The Grand Budapest Hotel Review

The Grand Budapest Hotel

Lobby boys.

They should be invisible yet always there when you need them.

Which doesn’t sound like the easiest job in the world to me, but then neither does the idea of selling a film based on the life of a lobby boy or two.

Which is probably why I’m not cut out for a career in the service industry, and most definitely why I’m no cinematic genius like Wes Anderson.

We begin with a story retold by an old man, who’s retelling an even older story he was once told over dinner in one of the finest hotels in all the lands.

Which is a good thing, as The Grand Budapest Hotel would be a tad misleading for a name if it wasn’t so very grand.

This storytelling mixed with fine dining experience took place for our narrator in the sixties, after the red Soviet curtain had been draped across most of Eastern Europe.

And the now understated decor and facilities of Budapest’s finest hotel has long since fallen into both modesty and disrepair.

But back in her glory days of the early twentieth century, the Grand Budapest Hotel was a sight to behold in a regal collection of glorious pinks and purples and golds.

The world’s most noble and wealthiest folk would stay at the Budapest in those days, which was mostly made up of moneyed widows due to this era of war folk found themselves in.

These rich dames stayed at the hotel for its luxurious surroundings, but they came for the Grand Budapest’s peerless concierge, Gustave.

In more ways than one.

Gustave is something of a legend at the Budapest, with the hotel’s splendid and meticulous grandeur a fitting reflection of its concierge’s own very particular and refined dandyish tastes.

But when one of the hotel’s wealthiest clientele dies in mysterious circumstances upon leaving the Budapest, Gustave immediately sets off to pay his respects to one of his favourite septuagenarian lovers.

Little does he realise the chain of events this will set in motion, so it’s fortunate that Gustave’s brought his hotel’s newest lobby boy along for the ride.

The Grand Budapest Hotel is the latest in a long line of idiosyncratically brilliant films that the even more brilliantly idiosyncratic Wes Anderson has brought to the big screen.

I understand Anderson is one of those directors that can polarise opinions; many revere him for his originality and his meticulous attention to detail in the cinematic worlds he creates, whilst almost as many can’t stand what they see as the random indulgences of a leftfield auteur who makes vanity projects rather than films.

I guess perhaps both of these camps are right, but I most certainly fall into the latter one.

And the more self-indulgent and random Anderson’s films are, the harder I fall in love with them.

Judging by the number of both brilliant and popular actors queuing up to be in his films, this is a common response.

And even for a Wes Anderson film, the cast of The Grand Budapest Hotel is quite ridiculous.

Regular collaborators including Adrian Brody, Jason Schwartzman, Owen Wilson, Willem Defoe and of course Bill Murray all turn up in supporting roles but, as is his wont, Anderson has sought out a new muse as his leading man, and Ralph Fiennes doesn’t disappoint as the world’s most exacting concierge.

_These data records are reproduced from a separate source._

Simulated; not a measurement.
{"formula": "Sr6Te5Se", "space_group": "C2/m", "property": "electronic permittivity and Born charges", "method": {"name": "HSE06 perturbation theory, with the ions held, on the structure from r²SCAN+rVV10", "program": "dft", "known_error": "In our tests of HSE06 on 19 crystals without moments, the electronic permittivity was typically 2% from the measured one, and at worst 35% too low."}, "notes": ["The indices and the reflectance, at normal incidence, hold well below the gap and above the vibrations, and the polarisability is by Clausius and Mossotti's relation. A single permittivity is a mean over directions, and the single index and the reflectance follow from the mean electronic permittivity. The principal indices are listed lowest first, and the birefringence is their spread.", "Tensors have x along a and y in the plane of a and b, and a Born tensor is that of the atom at its site's listed position, with a row for each direction of the field. An element's sites are numbered in the structure's order.", "The structure's stability wasn't tested in HSE06.", "The values leave out spin–orbit coupling.", "The remaining notes are on the crystal's structure and ground state.", "The gap in r²SCAN+rVV10 is typically 20 to 30% too narrow, by our tests.", "With spin–orbit coupling a gap in r²SCAN+rVV10 is usually too narrow, so it needn't be nearer the real one than the gap without."], "values": {"electronic_permittivity": 5.24, "refractive_index": 2.29, "principal_refractive_indices": [2.287, 2.288, 2.289], "birefringence": 0.001, "reflectance_below_the_gap": 0.153, "electronic_polarisability_Å3_per_formula_unit": 60.2, "electronic_permittivity_tensor": [[5.23, 0, 0], [0, 5.24, 0], [0, 0, 5.23]], "born_charges_e": [{"site": "Sr1", "mean": 2.36, "tensor": [[2.33, 0, 0.03], [0, 2.39, 0], [0.03, 0, 2.35]]}, {"site": "Sr2", "mean": 2.36, "tensor": [[2.38, 0.03, -0.01], [0.02, 2.35, 0.02], [-0.01, 0.02, 2.37]]}, {"site": "Te1", "mean": -2.33, "tensor": [[-2.34, 0, -0.04], [0, -2.32, 0], [-0.03, 0, -2.34]]}, {"site": "Te2", "mean": -2.34, "tensor": [[-2.33, 0, 0.01], [0, -2.33, 0], [0.01, 0, -2.35]]}, {"site": "Te3", "mean": -2.32, "tensor": [[-2.34, 0, 0], [0, -2.33, 0], [-0.01, 0, -2.3]]}, {"site": "Se", "mean": -2.52, "tensor": [[-2.52, 0, 0], [0, -2.52, 0], [0, 0, -2.54]]}]}, "structure": {"cell": {"a": 8.083, "b": 13.996, "c": 8.078, "beta": 109.49}, "sites": [["Sr", "4i", 0.259, 0, 0.7451], ["Sr", "8j", 0.2429, 0.3385, 0.7443], ["Te", "2a", 0, 0, 0], ["Te", "4g", 0, 0.3309, 0], ["Te", "4h", 0, 0.1664, 0.5], ["Se", "2d", 0, 0.5, 0.5]], "relaxed_in": "r²SCAN+rVV10", "starting_structure": "a calculated one from the Alexandria database"}, "ground_state": {"method": "r²SCAN+rVV10", "program": "dft", "energy_above_hull_meV_per_atom": 11, "magnetic_order": "none"}, "run_times": {"this_property": ["HSE06 single point (12 atoms, 18 k-points): 14 s on 16 vCPUs (AMD EPYC).", "HSE06 DFPT permittivity and Born charges with their ground state (12 atoms, 18 k-points, further k-points of its own for the field's response): 5.5 min on 32 vCPUs (Intel Xeon).", "Together these used 3.0 vCPU-hours."]}}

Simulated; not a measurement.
{"formula": "Mg2Co3Si", "space_group": "R-3m", "property": "electric field gradients and quadrupole couplings", "method": {"name": "r²SCAN", "program": "dft", "known_error": "In our tests on 74 crystals, none a known magnet or with a U, 83 quadrupole couplings lay typically 10% from the measured ones, but small ones can be far off, and in four salts with nearly degenerate d orbitals Fe's Mössbauer splittings were mostly 1.6 to 3 times too large."}, "notes": ["The gradients are for atoms at rest. Vzz is the tensor's principal value of largest size. A coupling is the size of eQVzz/h, for the isotope's tabulated quadrupole moment Q (Stone, IAEA, INDC(NDS)-0833, 2021).", "The gradients are those of the magnetic state, whose order, uneven filling of the orbitals or slight distortion can give a site a gradient or an asymmetry that the structure's symmetry forbids. Where it makes a site's atoms differ, the largest is given. An NQR line leaves out the hyperfine field of that order, which would split it.", "The remaining notes are on the crystal's structure and ground state.", "r²SCAN can give a metal moments that are too large, or that the real one lacks, and can choose the wrong order."], "caution": "Some of these results are doubtful; see the notes after them.", "values": {"sites": {"Mg": {"Vzz_1e21_V_per_m2": -0.97, "asymmetry": 0.0, "isotope": "25Mg", "quadrupole_coupling_size_MHz": 4.68, "highest_NQR_line_MHz": 1.4}, "Co": {"Vzz_1e21_V_per_m2": -1.2, "asymmetry": 0.45, "Vzz_axis": "at right angles to c", "isotope": "59Co", "quadrupole_coupling_size_MHz": 12.2, "highest_NQR_line_MHz": 2.56}, "Si": {"Vzz_1e21_V_per_m2": -4.19, "asymmetry": 0.0}}}, "structure": {"cell": {"a": 4.882, "c": 11.549}, "sites": [["Mg", "6c", 0, 0, 0.3775], ["Co", "9d", 0.5, 0, 0.5], ["Si", "3a", 0, 0, 0]], "relaxed_in": "r²SCAN", "starting_structure": "a calculated one, made by putting other elements into a structure from the Materials Project or the Crystallography Open Database and relaxing it with the learned potential PET-OMat"}, "ground_state": {"method": "r²SCAN", "program": "dft", "energy_above_hull_meV_per_atom": 0, "magnetic_order": "antiferromagnetic", "kind_of_order_is_decided_in_this_method": false}, "notes_on_the_results": {"notes": ["By Löwdin's projections, Co's d orbitals hold 7.91 electrons, and dxy + dx²−y² − (dxz + dyz)/2 − dz² is −0.15, with z along the axis of Vzz. These counts move charge from anions to cations, so they compare only between sites with like neighbours, and to about 0.03 electron. A positive imbalance makes Vzz more positive, but uneven p orbitals, which aren't counted, often outweigh it.", "At Mg and Si, a coarser mesh of k-points may change the gradient by up to a quarter, or by 0.04 × 10²¹ V/m² where it is small.", "The remaining notes are on the crystal's structure and ground state.", "The magnetic order is undecided, since the lowest states are too close to rank with confidence."]}, "run_times": {"this_property": ["r²SCAN single point with electric field gradients, 2 runs (12 atoms, spin-polarised): 23 s (675 k-points) and 33 s (1,323 k-points) on 16 vCPUs (AMD EPYC).", "r²SCAN single point (12 atoms, 675 k-points, spin-polarised): 26 s on 16 vCPUs (AMD EPYC).", "Together these used 22 vCPU-minutes."]}}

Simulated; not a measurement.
{"formula": "HfO2", "space_group": "Pca2_1", "property": "quasiparticle band gap", "method": {"name": "G₀W₀ from r²SCAN, without phonons or spin–orbit coupling, but for the values that name the coupling", "program": "dft", "known_error": "In our tests on 47 oxides of early transition metals, G₀W₀ from r²SCAN was nearly always too wide: by 0.3 eV on average against ten band gaps, and by 1.2 against 37 edges of absorption. With Ti, V or Cr that is probably partly because our basis is incomplete."}, "notes": ["For the gap with spin–orbit coupling, each band edge is moved as the coupling moves it in r²SCAN.", "Excitons absorb light below this gap: by some tens of meV in a covalent semiconductor, by up to several tenths of an eV in an oxide, and by 1 to 4 eV where molecular ions or separate groups, such as NO₂⁻ or VO₄³⁻, hold them.", "The DFT code gives the quasiparticle levels, and our own scripts extrapolate them in plane waves and k-points and interpolate them onto a denser mesh of k-points.", "Coordinates of k are in the reciprocal axes of the conventional cell."], "values": {"band_gap_eV": 6.52, "gap_type": "indirect", "valence_top_at": "Γ", "conduction_bottom_at": "near k = (0.26, 0.5, 0.36)", "least_direct_gap_eV": 6.79, "least_direct_gap_at": "zone-boundary point k = (0, 0.5, 0)", "numerical_error_eV": 0.09, "quasiparticle_weight_at_valence_top": 0.78, "quasiparticle_weight_at_conduction_bottom": 0.83, "gap_between_the_same_states_in_r²SCAN_eV": 4.94, "gap_between_the_same_states_with_bare_exchange_eV": 15.3, "band_gap_with_spin_orbit_eV": 6.47, "conduction_bottom_with_spin_orbit_at": "near k = (0.26, 0.43, 0.37)", "least_direct_gap_with_spin_orbit_eV": 6.76}, "measured": ["Measured on HfO2 (phase not stated): band gap 6.0 eV (gate dielectric).", "Measured on HfO2 (monoclinic, P21/c): band gap 6.0 eV (approximate).", "Measured on HfO2 (amorphous): band gap 5.7 eV (electron energy loss spectroscopy).", "Measured on HfO2 (phase not stated): smallest direct gap 5.9 eV.", "Measured on HfO2 (monoclinic, P21/c): smallest direct gap 5.61 eV (powder, 300 K, diffuse reflectance)."], "structure": {"cell": {"a": 5.247, "b": 5.03, "c": 5.059}, "sites": [["Hf", "4a", 0.0325, 0.233, 0], ["O", "4a", 0.133, 0.43, 0.3604], ["O", "4a", 0.2321, 0.9612, 0.7499]], "relaxed_in": "r²SCAN", "starting_structure": "a calculated one from the Materials Project"}, "ground_state": {"method": "r²SCAN", "program": "dft", "energy_above_hull_meV_per_atom": 20, "band_gap_eV": 4.94, "band_gap_with_spin_orbit_eV": 4.9, "magnetic_order": "none"}, "notes_on_the_results": {"notes": ["On 32 k-points, with the screening and the empty bands cut off at 100 eV, G₀W₀'s gap is an unconverged 6.13 eV. Extrapolating the mesh, from 16 and 32 points, changes that by 0.00 eV. Extrapolating the basis, by runs with harder PAW files and cutoffs of up to 260 eV on a coarser mesh, and by a remainder that is fitted to higher cutoffs in small cells, changes it by +0.39 eV. An edge lies between the mesh's points, where the correction is interpolated. The numerical error is about ±0.09 eV, mostly from the basis.", "The remaining notes are on the crystal's structure and ground state.", "The crystal lies 20 meV per atom above another structure of this formula, a measured one (COD 1528988) in space group P2_1/c."]}, "run_times": {"this_property": ["G₀W₀@r²SCAN quasiparticle energies with their ground state, 6 runs (12 atoms): from 80 s (4 k-points, 379 bands, 100 eV screening cutoff) to 20 min (4 k-points, 1,347 bands, 260 eV screening cutoff) on 4 vCPUs, summing to 42 min.", "r²SCAN single point with band energies, 2 runs (12 atoms, 96 k-points): 20 s (bands at 3 k-points) and 27 s (bands at 7 k-points) on 4 vCPUs (AMD EPYC).", "r²SCAN+SOC single point with band energies (12 atoms, 96 k-points, with a search for the band edges): 2.9 min on 16 vCPUs (AMD EPYC).", "Together these used 3.6 vCPU-hours."]}}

The English gent plays Gustave as a dandy with a penchant for interminably long poetry, a spritz or ten of his favourite perfume and a quintessentially 1920’s English stance on upholding society’s decaying moral values as well as a stiff upper lip.

I never imagined Fiennes as being able to take the lead in as rich a comedy as this, but he’s very much the best thing about The Grand Budapest Hotel.

All those other ingredients that we’ve come to know and love or loathe in a Wes Anderson film are also present and correct, from the insane detail that’s gone into the sets and costumes, an animated skit or five here, a panning shot or two that show off his entirely fabricated world there, as well as a pitch perfect score and soundtrack to accompany all this.

But when all’s said and done, The Grand Budapest Hotel is still an extraordinary tale of a lobby boy’s station in life.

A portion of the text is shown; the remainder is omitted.